Except, of course, now there is.
A group of award winning technologists and industrial designers at 2045Tech have developed an appcessory prototype for a highly accurate smartphone breathalyzer called Floome (funding through June 8). A pocket-sized device with a companion app, the Floome is designed to be easy to carry and never needs charging. The streamlined Floome plugs directly into the headphone jack on any iOS, Android, or Windows Phone device. From there, the user blows into the Floome's removable, cleanable mouthpiece and the device then uses fuel cell sensors (like the ones found in professional breathalyzers) to detect ethanol molecules.
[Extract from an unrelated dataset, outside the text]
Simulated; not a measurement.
{"material": "amorphous Al₀.₆Ga₀.₄O₁.₅ on monolayer MoS₂", "family": "amorphous insulators on monolayer channels", "design": {"channel": "MoS2", "host": "Al", "guest": "Ga", "share": 0.4, "nitrogen": 0}, "what": "band alignment of amorphous Al₀.₆Ga₀.₄O₁.₅ and monolayer MoS₂, as the mean of 16 stacks", "method": "A stack is periodic, with one perfect trigonal prismatic sheet of 12 formula units between the two faces of a film of the insulator. The film was melted and quenched alone by the learned potential PET-MAD, with every mass set to 25 u, and four hydrogens on each face, which extra anions balance (two H₂O in an oxide). Restraints kept it within 21 Å, the anions apart, and each hydrogen on an anion near its face. That potential, with D3's dispersion, laid the sheet on the film and set the stack's height. Then r²SCAN+rVV10 relaxed its atoms for up to about eight steps at Γ, and r²SCAN at one other k-point lined up the sheet and the film's middle by the potentials at their atoms. The insulator's edges are medians over 6 cells of the glass alone, which PET-MAD quenched and r²SCAN relaxed. They are from PBE0 with 1/ε∞ of exact exchange, in one snapshot of PET-MAD's zero-point and 300 K vibrations. The sheet is cut from the 2H crystal, as r²SCAN+rVV10 relaxes that. Its edges are the free sheet's in HSE06, each moved as spin–orbit coupling moves r²SCAN's. The code is our DFT code, but for the crystal, the spin–orbit shifts and the glass's ε∞, which are VASP's. The optical permittivity is from r²SCAN in VASP.", "check_against_measurements": {"summary": "This method failed its check, against 20 barriers for holes by photoemission on MoS₂ and WS₂ of one or more layers. A change of insulator was 1.31 eV off (root mean square), where 0.5 was allowed and predicting no change gives 1.28. The values were 1.0 eV off, and the worst, one each of TiO₂ and ZnO, 2.5 eV. Three changes of channel on silica were 0.95 eV off, against 0.57. Six conduction edges by internal photoemission were from 0.4 eV too low to 1.4 eV too high. These figures are from before hydrogen was tethered to the anions in the melt. The channel's gap, which the barrier for electrons subtracts, is unchecked, as are the density, the permittivity and the bonds.", "properties": {}}, "caveats": ["The barriers rest on the dipoles of the film's faces, which the potential and the assumed amount of hydrogen set, and the standard errors leave that out. The potential feels no long-range field, and nothing keeps a film unpolarised. So a stack's barriers are for the film's middle, between faces whose own can differ by 2 eV. An insulator that is grown on a sheet may meet it quite differently, and its screening of the sheet's gap isn't included.", "A stack has a gap if r²SCAN gives it over 0.3 eV at its one k-point. The others are averaged in, and the mean is unsound if they are the majority.", "By our own rule, a cell is partly crystallised if its cations' strongest Bragg peak is over half a perfect crystal's. Glassy ones have 0.15 to 0.4 of it, and some lie between.", "The hybrid's gaps of these glasses can miss those of real films by about 2 eV either way. Silica's is 9.9 eV against a measured 8.9 (Afanas'ev and Stesmans, 2000).", "The quick quench leaves defects in some films, such as molecules of water, or silicon with under four anions."], "against_photoemission": "This very pair wasn't compared. In the check's Al₂O₃ on monolayer MoS₂, the insulator's conduction edge over the channel's valence edge is 0.31 eV above one group's measured value, and the barrier for holes is 0.61 eV below one group's measured value. In the check's Al₂O₃ on multilayer MoS₂, the barrier for holes is within 0.1 eV of the median of 2 series of measurements (whose values span 0.0 eV). In the check's Al₀.₇₁Hf₀.₂₉O₁.₆₅ on multilayer MoS₂, the barrier for holes is 0.25 eV below one group's measured value. This design may miss by another amount.", "percent_of_stacks_with_a_gap": 100.0, "channel_gap_ev": 2.088, "values": {"electron_barrier_ev": 1.275, "hole_barrier_ev": 2.723, "insulator_gap_ev": 6.086, "density_g_cm3": 3.702, "optical_permittivity": 2.876}, "standard_errors_of_sampling": {"electron_barrier_ev": 0.124, "hole_barrier_ev": 0.128, "insulator_gap_ev": 0.097, "density_g_cm3": 0.055, "optical_permittivity": 0.036}, "standard_deviation_between_stacks_ev": 0.441, "with_the_glass_edges_from": {"r2scan": {"electron_barrier_ev": 0.38, "hole_barrier_ev": 0.883}, "hse06": {"electron_barrier_ev": 0.688, "hole_barrier_ev": 1.723}, "dielectric_dependent_pbe0_at_rest": {"electron_barrier_ev": 1.379, "hole_barrier_ev": 2.783}}, "partly_crystallised_but_counted_with_the_rest": {"stacks": "0 of 16", "cells_of_the_glass": "0 of 6"}, "estimate_for_four_sheets": {"how": "No such stack was calculated. Four free sheets' edges are placed by the potentials at their outermost sheet's atoms, in the monolayer's line-up. They are from a 6×6 k-mesh, which can widen the gap by about 0.1 eV.", "electron_barrier_ev": 1.283, "hole_barrier_ev": 3.263, "channel_gap_ev": 1.541}, "definitions": "The barrier for holes is the channel's valence edge less the insulator's, and that for electrons is the insulator's conduction edge less the channel's. By our own rule, the glass's valence edge passes over one filled level for every 20 anions, which in oxides usually puts it 0.2 to 0.7 eV under the highest, and with nitrogen can put it further. Its conduction edge passes over up to as many empty levels that are spread over fewer than ten atoms.", "run_times": ["r²SCAN and HSE06 on the channel in our DFT code, 2 runs (3 to 12 atoms): 8 to 30 s each on 16 vCPUs (AMD EPYC, Intel Xeon).", "melt, quench and vibrations of the glass with PET-MAD, 6 runs (125 atoms): 2,132 to 4,314 s each on 4 vCPUs (AMD EPYC).", "r²SCAN relaxation of the glass in our DFT code, 6 runs (125 atoms): 94 to 353 s each on 16 vCPUs (AMD EPYC, Intel Xeon).", "levels of the glass in our DFT code, once with HSE06 and twice with dielectric-dependent PBE0, 6 runs (125 atoms): 272 to 484 s each on 16 vCPUs (AMD EPYC, Intel Xeon).", "melt and quench of the film with PET-MAD, 16 runs (147 atoms): 997 to 3,388 s each on 4 vCPUs (AMD EPYC, Intel Xeon).", "relaxation of the sheet on the film with PET-MAD and D3, 16 runs (183 atoms): 475 to 765 s each on 4 vCPUs (AMD EPYC).", "r²SCAN+rVV10 relaxation of the stack in our DFT code, 16 runs (183 atoms): 52 to 253 s each on 16 vCPUs (AMD EPYC, Intel Xeon)."]}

Using information on the volume of breath, Floome is then able to provide a precise blood alcohol content (BAC)--and some additional useful information such as how long to wait before you can retest, and presumably, drive; an alarm to remind you when to retest; and an option to call a taxi. Floome can also show you graphs of your previous results, and will let you take a photo and share your tests via social media (should you feel the need to do so).
If you share additional information with Floome, such as your height, weight, and gender, the app will "learn" how each user metabolizes alcohol in order to provide more precise calculations on how long your "recovery" time is--that is, how long until you're safe to drive. Lab tests show that the deviation between the Floome measurements and those of professional breathalyzers is less than 10 percent.
The Floome is being offered in five colors--black, white, purple, blue, and gemstone--and you can pledge $65 for a black model for a hoped-for October delivery. If it comes to market in the fall, it will retail for $80.
The real question here is: will it succeed? I'm skeptical. The Floome isn't the first smartphone breathalyzer we've seen lately (that would be the Breathometer), but if it's the first device to make it to market, it should get a great deal of attention. That is, if it can find enough backers first. With less than a week to go in its Indiegogo campaign, Floome still needs to raise about $125,000--roughly 92 percent of its goal--which may prove to be a bigger challenge than convincing Steve from accounting to take that cab.